_To do_.
Copy verbatim the material from its first line to the line that holds "holes 2.12 m₀", including that line.

_Material provided_.
* Ag$_3$AuI$_4$ in P$\bar{4}$2m, tetragonal: r2SCAN+D4, averaged at 300 K average effective mass of holes 0.74 m₀
* Cd4AsSe2Cl in Pmn21: r2SCAN, averaged at 300 K average effective mass of holes 1.52 m₀
* ScI$_3$ in P6$_3$/mmc, hexagonal: r2SCAN+rVV10, averaged at 300 K average effective mass of holes 0.96 m₀
* Pb2La2O7 in Fd-3m: r2SCAN, averaged at 300 K average effective mass of holes 2.12 m₀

Q: What does DFT-PBEsol give for Ti substituting for Sc at the Σ3 (112)[1-10] symmetric tilt grain boundary in L12 Al3Sc (one solute atom per 1.64 nm²) (remark: not checked against measurements)?
A: The segregation energy at the most stable site, relative to a substitutional site in bulk Al3Sc (negative = favorable segregation) is -0.44 eV.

Computed values

CuAu-ordered AlGaAs2, interstitial silicon (Si_i), an ordered alloy, in the growth that favours it most, with chemical potentials relative to the elements of 0 eV for Si by r2SCAN with HSE06 band edges (remark: a lower state may be missing; the guest may have taken a host atom's site; an unsure finite-size correction; not checked against measurements) => formation energy in the +4 charge state with the Fermi level at the valence band maximum 1.88 eV
In3AlAs4 (space group P-43m), interstitial O, an ordered alloy, in the growth that favours it most, with chemical potentials relative to the elements of -4.8 eV for O by r2SCAN+rVV10 with HSE06 band edges (remark: a lower state may be missing; the defect may not keep this charge in a larger cell; not checked against measurements) => formation energy in the +1 charge state with the Fermi level at the valence band maximum 3.42 eV
wurtzite CdS (space group P63mc), P on Cd's site, with chemical potentials relative to the elements of 0 eV for P and 0 eV for Cd by r2SCAN+rVV10 with HSE06 band edges (remark: an unsure finite-size correction; not checked against measurements) => formation energy in the +3 charge state with the Fermi level at the valence band maximum 0.22 eV
monoclinic gallium(III) oxide, magnesium at the gallium position (Mg_Ga), on the 4i site with 6 O neighbours at a mean 2.00 Å, in the growth that favours it most, with chemical potentials relative to the elements of -5.22 eV for Mg and -3.57 eV for Ga by r2SCAN with HSE06 band edges + a polaron self-interaction correction (remark: not checked against measurements) => formation energy in the 0 charge state with the Fermi level at the valence band maximum 1.93 eV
Simulation summary

In7CCl12 (R-3)
functional: PBE+D3(BJ)
calculated band gap: 0.00 eV

rhombohedral Na2Li2OSe (R-3m, #166), with the lattice vectors of Na2Li2OTe
functional: HSE06@PBE
calculated band gap: 2.00 eV

SnIn2Te4, nanosheet, with the lattice vectors of SnSc2Te4
functional: DFT-PBE
calculated band gap: 0.00 eV

monoclinic ordered Al0.5Ga1.5O3 (Cm, #8), -0.75% biaxial strain parallel to (001)
functional: DFT-PBEsol
calculated band gap: 2.70 eV
lab value: Al0.5Ga1.5O3 (alloy, monoclinic beta, C2/m): band gap 5.15 eV (film, XPS energy loss onset)

ZrMo2O8, nanosheet, in-plane εxx = εyy = +2%
functional: PBE+D2
calculated band gap: 3.27 eV

Mn (Fm-3m), at 6 GPa
functional: DFT-PBE
remark: doubtful
calculated band gap: 0.00 eV
lab value: Mn (β, P4132) at ambient pressure: band gap 0 eV (metallic, no gap)

cubic BaSe (Fm-3m, #225), with the lattice vectors of BaTe
functional: DFT-PBEsol
calculated band gap: 2.08 eV
lab value: unstrained BaSe (NaCl type, Fm-3m): band gap 3.42 eV (single crystal, 2 K, indirect, X conduction band to Γ valence band)

orthorhombic Fe2Pt3Ni3 (Pmm2, #25), +2.4% biaxial strain parallel to (001)
functional: DFT-PBEsol
calculated band gap: 0.00 eV

trigonal ordered Ga0.25Al0.75N (P3m1, #156), +1.5% biaxial strain parallel to (0001)
functional: PBE0@PBE
calculated band gap: 5.21 eV
lab value: Ga0.25Al0.75N (alloy, P63mc): band gap 5.2 eV (film, doped, 295 K, photoluminescence)

trigonal Nb2VCN2 (P-3m1, #164)
functional: DFT-PBE
calculated band gap: 0.00 eV

trigonal Mg3Sb2
functional: GW (G0W0@PBE)
calculated band gap: 0.57 eV
lab value: band gap 0.82 eV (0 K)

InAlN2 (R3m)
functional: GW (G0W0@PBEsol)
calculated band gap: 1.58 eV
lab value: Al0.5In0.5N (alloy, wurtzite, P63mc): optical gap 2.56 eV (film, sputtered on sapphire, degenerate n-type 10^20-10^21 cm-3, Burstein-Moss shifted)

Hf2Ti3VN6 (Cm), +0.5% uniaxial strain along [001]
functional: DFT-PBE
calculated band gap: 0.00 eV

orthorhombic ordered Sn0.25Ge0.25Si0.5O2 (Imm2, #44), 5 GPa
functional: PBE0@PBE
calculated band gap: 5.52 eV

β-Mn2V2O7 (C2/m, #12)
functional: B3LYP
calculated band gap: 1.77 eV
lab value: band gap 1.75 eV (beta, monoclinic thortveitite-like, powder, UV-vis diffuse reflectance)

orthorhombic ordered Ta0.5Nb1.5CN (Pmm2, #25), (001) biaxial strain, ε∥ = +1.5%, ε⊥ = 0
functional: LAK
calculated band gap: 0.00 eV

Computed values

formula, functional, remark, effective work function (EWF) [eV]
"crystalline PdRe/a-ZrO2 gate stack, with 2 O/nm² at the interface", r²SCAN, a learned potential made the glass; this method failed its lab check, 4.618
"crystalline TiWN2/a-HfO2 gate stack, with 7 O/nm² at the interface", r²SCAN, a learned potential made the glass; this method failed its lab check, 5.233
BiTl/a-HfO2 gate stack, r²SCAN, a learned potential made the glass; this method failed a lab check: effective work function on HfO₂, 3.951
crystalline MoW/a-Al2O3 gate stack, r²SCAN, a learned potential made the glass; this method failed its lab check, 4.133
crystalline Mo3NbC4 on amorphous Al2O3 with 4.5 O/nm² between them, r²SCAN, a learned potential made the glass; this method failed its lab check, 4.699
La3Pt/a-HfO2 gate stack, r²SCAN, a learned potential made the glass; this method failed a lab check: effective work function on HfO₂, 3.299
Ta3Cu/a-HfSiO4 gate stack, r²SCAN, a learned potential made the glass; this method failed a lab check: effective work function on HfO₂, 4.063
"largely disordered Cu3La/a-HfSiO4 gate stack, with 7 O/nm² at the interface", r²SCAN, a learned potential made the glass; this method failed its lab check, 3.880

DFT results

crystal & space group & method & position of the strongest Raman peak [1/cm] & Raman peak area percent (strongest line) & scattering efficiency of the most intense Raman band [×10⁻⁹ per cm per sr] & summed Raman efficiency ΣS_i (all peaks) [×10⁻⁹ per cm per sr] & average ion-clamped dielectric constant & lab value \\
\hline
S3 Se1 W2 & Pm & r2SCAN+rVV10 and r2SCAN & 264 & 25 & 980 & 3900 & 10.97 & - \\
Cu2MgSiSe4 & I-42m & r2SCAN & 214 & 49 & 4800 & 9700 & 7.19 & - \\
ZnAlAsS & R3m & r2SCAN & 226 & 32 & 200 & 640 & 6.76 & - \\
B2 C6 Ca1 & Fmm2 & r2SCAN & 1400 & 34 & 30000 & 87000 & 10.13 & - \\
ABW-type CsAlSiO$_4$ & - & r2SCAN & 220 & 23 & 12 & 50 & 2.51 & - \\
Ga1 O6 Sm3 & Cmc2$_1$ & r2SCAN & 637 & 12 & 42 & 340 & 3.97 & - \\
indium(I) tetrafluoroborate (InBF$_4$) & Pnma & r2SCAN & 762 & 64 & 21 & 33 & 2.49 & - \\
K1 Sb2 & C2/m & r2SCAN+rVV10 and r2SCAN & 136 & 49 & 92000 & 190000 & 13.24 & - \\
Lu2ZrO5 & Cmcm & r2SCAN & 581 & 17 & 61 & 350 & 3.71 & - \\
zinc-blende indium phosphide & F$\bar{4}$3m & r2SCAN+rVV10 and r2SCAN & 300 & 100 & 900 & 900 & 9.62 & electronic permittivity 9.61 (zincblende, from oscillator fit, infrared reflectance) \\
Ca4O(PO4)2 & P21 & r2SCAN & 957 & 10 & 14 & 140 & 2.82 & - \\
C$_2$H$_6$N$_4$O$_4$PRb & Fdd2 & r2SCAN+rVV10 and r2SCAN & 3359 & 17 & 69 & 410 & 2.55 & - \\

Calculated properties

- AlCu (Cm): DFT-PBEsol V/N 13.1 Å^3/atom [observed: AlCu (C2/m): volume 14.03 Å³/atom (diffraction)]
- aluminum tantalate (Cmmm): revTPSS V/N 10.5 Å^3/atom [observed: AlTaO4 (C2/m): volume 11.73 Å³/atom (diffraction)]
- ScSbO3 (C2/m): DFT-PBEsol V/N 13.7 Å^3/atom
- Si5C (P3m1): GFN1-xTB (tight binding) V/N 18.3 Å^3/atom
- SiSSe (Cc): hybrid DFT (HSE06) V/N 24.7 Å^3/atom
- Pb2STe (I-42d): PET-OMAD-S (machine-learned potential) V/N 39.9 Å^3/atom
- MgPdNiIn (F-43m): BLYP V/N 16.9 Å^3/atom
- SrMg6Ga2 (P4/mmm): hybrid DFT (HSE06) V/N 23.8 Å^3/atom
- In4Sn2TeS (I-4): hybrid DFT (HSE06) V/N 33.6 Å^3/atom
- GaB2NAs2 (P3m1), at a pressure of 6 GPa: DFT (r2SCAN) V/N 12.6 Å^3/atom
- Ba2Sb2O7 (C2/m): DFT (LDA) V/N 19.4 Å^3/atom
- WGe5C6 (C222), at a pressure of 12 GPa: PET-OMAD-S (machine-learned potential) V/N 11.5 Å^3/atom
- Ag3NiIn2 (Pm): SevenNet-0 (machine-learned potential) V/N 18.1 Å^3/atom
- Sr2ZnTe2F2 (P-4m2): SevenNet-0+D3(BJ) (machine-learned potential) V/N 23.7 Å^3/atom
- CsRb2Na3As2 (R-3m): vdW-DF3-opt2 V/N 36.9 Å^3/atom
- HgCd4SeTe4 (R3m), +1.5% biaxial strain in the (0001) plane: DFT-PBEsol V/N 33.5 Å^3/atom
- Nb4AsP3 (C2), -1.5% biaxial strain in the (001) plane: DFT-PBEsol V/N 15.6 Å^3/atom
- ScPtAu (I4mm): PET-OMat-S (machine-learned potential) V/N 18.0 Å^3/atom
- magnesium silicide (Fm-3m), under biaxial strain of +3% in the (110) plane: hybrid DFT (HSE06) V/N 22.2 Å^3/atom [observed: unstrained Mg2Si (Fm-3m): volume 21.22 Å³/atom (diffraction)]
- Nb2Ti3Mn (R-3m): DFT-PBEsol V/N 15.7 Å^3/atom
- Cd2MgS3 (Imm2): PET-OMAD-S (machine-learned potential) V/N 24.0 Å^3/atom
- KAlSbH (R3m): vdW-DF3-opt1 V/N 25.2 Å^3/atom
- Mg2TeSe (P4/mmm), (1+1) SL: DFT (r2SCAN) V/N 23.5 Å^3/atom
- BaYSe2F (P4/mmm), under biaxial strain of -2% in the (001) plane: PET-MAD-S 1.6 (machine-learned potential) V/N 26.4 Å^3/atom
- Si9C (R3m): vdW-DF3-opt1 V/N 18.3 Å^3/atom
- La2AlCd (P4/mmm): DFT-PBEsol V/N 27.5 Å^3/atom
- LaCu2GeSi (I4mm): DFT-PBEsol V/N 17.1 Å^3/atom
- TaNi6Sn (P4/mmm): rev-vdW-DF2 V/N 12.5 Å^3/atom
- Pb5ZnS5Te (Cm): r²SCAN0 V/N 27.9 Å^3/atom
- CuAg (P-6m2): DFT (r2SCAN) V/N 14.6 Å^3/atom
- SrCu2O2 (I4_1/amd), +1% uniaxial strain parallel to [001]: DFT-PBEsol V/N 14.3 Å^3/atom
- Al2SeS (Pmn2_1): PET-MAD-S 1.6 (machine-learned potential) V/N 24.5 Å^3/atom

First-principles data

Nb2FeS6 (space group Cm), -1.6% uniaxial strain along [010]
functional: HSE06+D3
calculated direct band gap: 1.880 eV
strain-induced change in total energy: 2.339 meV atom⁻¹
σ_uniaxial (tensile > 0): -2.456 GPa

ScGa3Al3N7 (space group Cm), -4.5% uniaxial strain along [010]
functional: MACE-MPA-0 (machine-learned potential)
cell volume per atom: 11.3 Å³/atom

Li4CoSn2S7 (space group C2)
functional: WC
largest on-site spin moment: 2.296 μ_B

Hf4NbSe5Te5 (space group P3m1)
functional: r2SCAN-L
density of states within about 0.4 eV of the Fermi energy: 0.303 states/eV per atom

Ga3Pu (space group Pm-3m)
functional: DFT (r2SCAN)
formation energy: -0.47 eV per atom

COS (space group R3m), at 3 GPa
functional: optB88-vdW
calculated energy gap: 4.05 eV

AgCs5O2Te (space group P4/mmm)
functional: MACE-MPA-0 (machine-learned potential)
cell volume per atom: 40.2 Å³/atom

PtCdBa (space group P4/nmm)
functional: hybrid DFT (HSE06)
remark: doubtful: it includes the strain energy of another functional's geometry
formation energy: -0.62 eV per atom

G-phase Al12Mn, +1.5% biaxial strain in the (001) plane
functional: WC
density of states within about 0.4 eV of the Fermi energy: 0.310 states/eV per atom

AgCa2SbS4 (space group Imma), Imma order with 46% unlike pairs
functional: DFT (PBEsol)
cell volume per atom: 21.6 Å³/atom

C6H6Cl6FeO9Ru2 (space group P-1)
functional: r2SCAN+rVV10
largest on-site spin moment: 3.504 μ_B

InHg2AgSe4 (space group Ama2)
functional: PET-MAD-S 1.6 (machine-learned potential)
formation energy: -0.38 eV per atom

Al4Ga3As4Sb3 (space group R3m)
functional: DFT (r2SCAN)
cell parameter a: 4.155 Å
lattice constant c: 71.40 Å
density ρ: 4.584 g/cm³
average nearest-neighbor distance: 2.502 Å

In3CoSc3Ge2 (space group P-62m)
functional: DFT (r2SCAN)
formation energy: -0.54 eV per atom

Ti3Se4 (space group P63/m)
functional: DFT (PBEsol)
cell volume per atom: 20.8 Å³/atom

Sn2AgAuPd (space group P3m1)
functional: DFT (r2SCAN)
cell volume per atom: 20.7 Å³/atom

Calculated properties

- shorted thin-film capacitor of wurtzite-structured AlN(0001) with O-terminated RuO₂(101) as top and bottom electrodes, 8 cation planes thick, rutile RuO2 strained to fit the film, single domain, at the interface that the polarization points away from: r2SCAN+rVV10 (remark: not checked against measurements; an electrode reconstructed; an interface reacted) areal density of contacts from the film's Al to the electrode's Ru 12.0 per nm², shortest length of contacts from the film's Al to the electrode's Ru 3.02 Å, mean length of contacts from the film's Al to the electrode's Ru 3.12 Å
- shorted capacitor of wurtzite Al0.67Sc0.33N (0001) on Ti-ended TiN(111) and under Ru(0001), 8 cation planes thick, ordered alloy with zigzag chains of the rarer cation, rock-salt TiN and hcp Ru strained to fit the film, abrupt single-domain model, polarized away from the top interface, at the interface that the polarization points away from: r2SCAN+rVV10 (remark: not checked against measurements; the bottom electrode is strained by up to 5.6%) areal density of contacts from the film's Al to the electrode's Ru 14.5 per nm², shortest length of contacts from the film's Al to the electrode's Ru 2.86 Å, mean length of contacts from the film's Al to the electrode's Ru 2.98 Å
- wurtzite-structured Al₀.₆₇Sc₀.₃₃N(0001) thin film with ruthenium (0001) top and bottom electrodes shorted together, 8 cation planes thick, ordered alloy with zigzag chains of the rarer cation, hcp Ru strained to fit the film, abrupt single-domain model, at the interface that the polarization points toward: r2SCAN+rVV10 (remark: not checked against measurements) areal density of contacts from the film's Al to the electrode's Ru 15.7 per nm², shortest length of contacts from the film's Al to the electrode's Ru 2.60 Å, mean length of contacts from the film's Al to the electrode's Ru 2.87 Å, areal density of contacts from the film's Sc to the electrode's Ru 14.5 per nm², shortest length of contacts from the film's Sc to the electrode's Ru 2.78 Å, mean length of contacts from the film's Sc to the electrode's Ru 3.24 Å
| Formula | Symmetry | Method | Density of states within about 0.2 eV of the Fermi level [states/eV per atom] |
|---|---|---|---|
| rhombohedral HfZn3Ga3 | R-3m | r2SCAN+SOC | 0.254 |
| tetragonal Sr2CuO2Cl2 | I4/mmm | rev-vdW-DF2 | 0.124 |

_Response_.
* Ag$_3$AuI$_4$ in P$\bar{4}$2m, tetragonal: r2SCAN+D4, averaged at 300 K average effective mass of holes 0.74 m₀
* Cd4AsSe2Cl in Pmn21: r2SCAN, averaged at 300 K average effective mass of holes 1.52 m₀
* ScI$_3$ in P6$_3$/mmc, hexagonal: r2SCAN+rVV10, averaged at 300 K average effective mass of holes 0.96 m₀
* Pb2La2O7 in Fd-3m: r2SCAN, averaged at 300 K average effective mass of holes 2.12 m₀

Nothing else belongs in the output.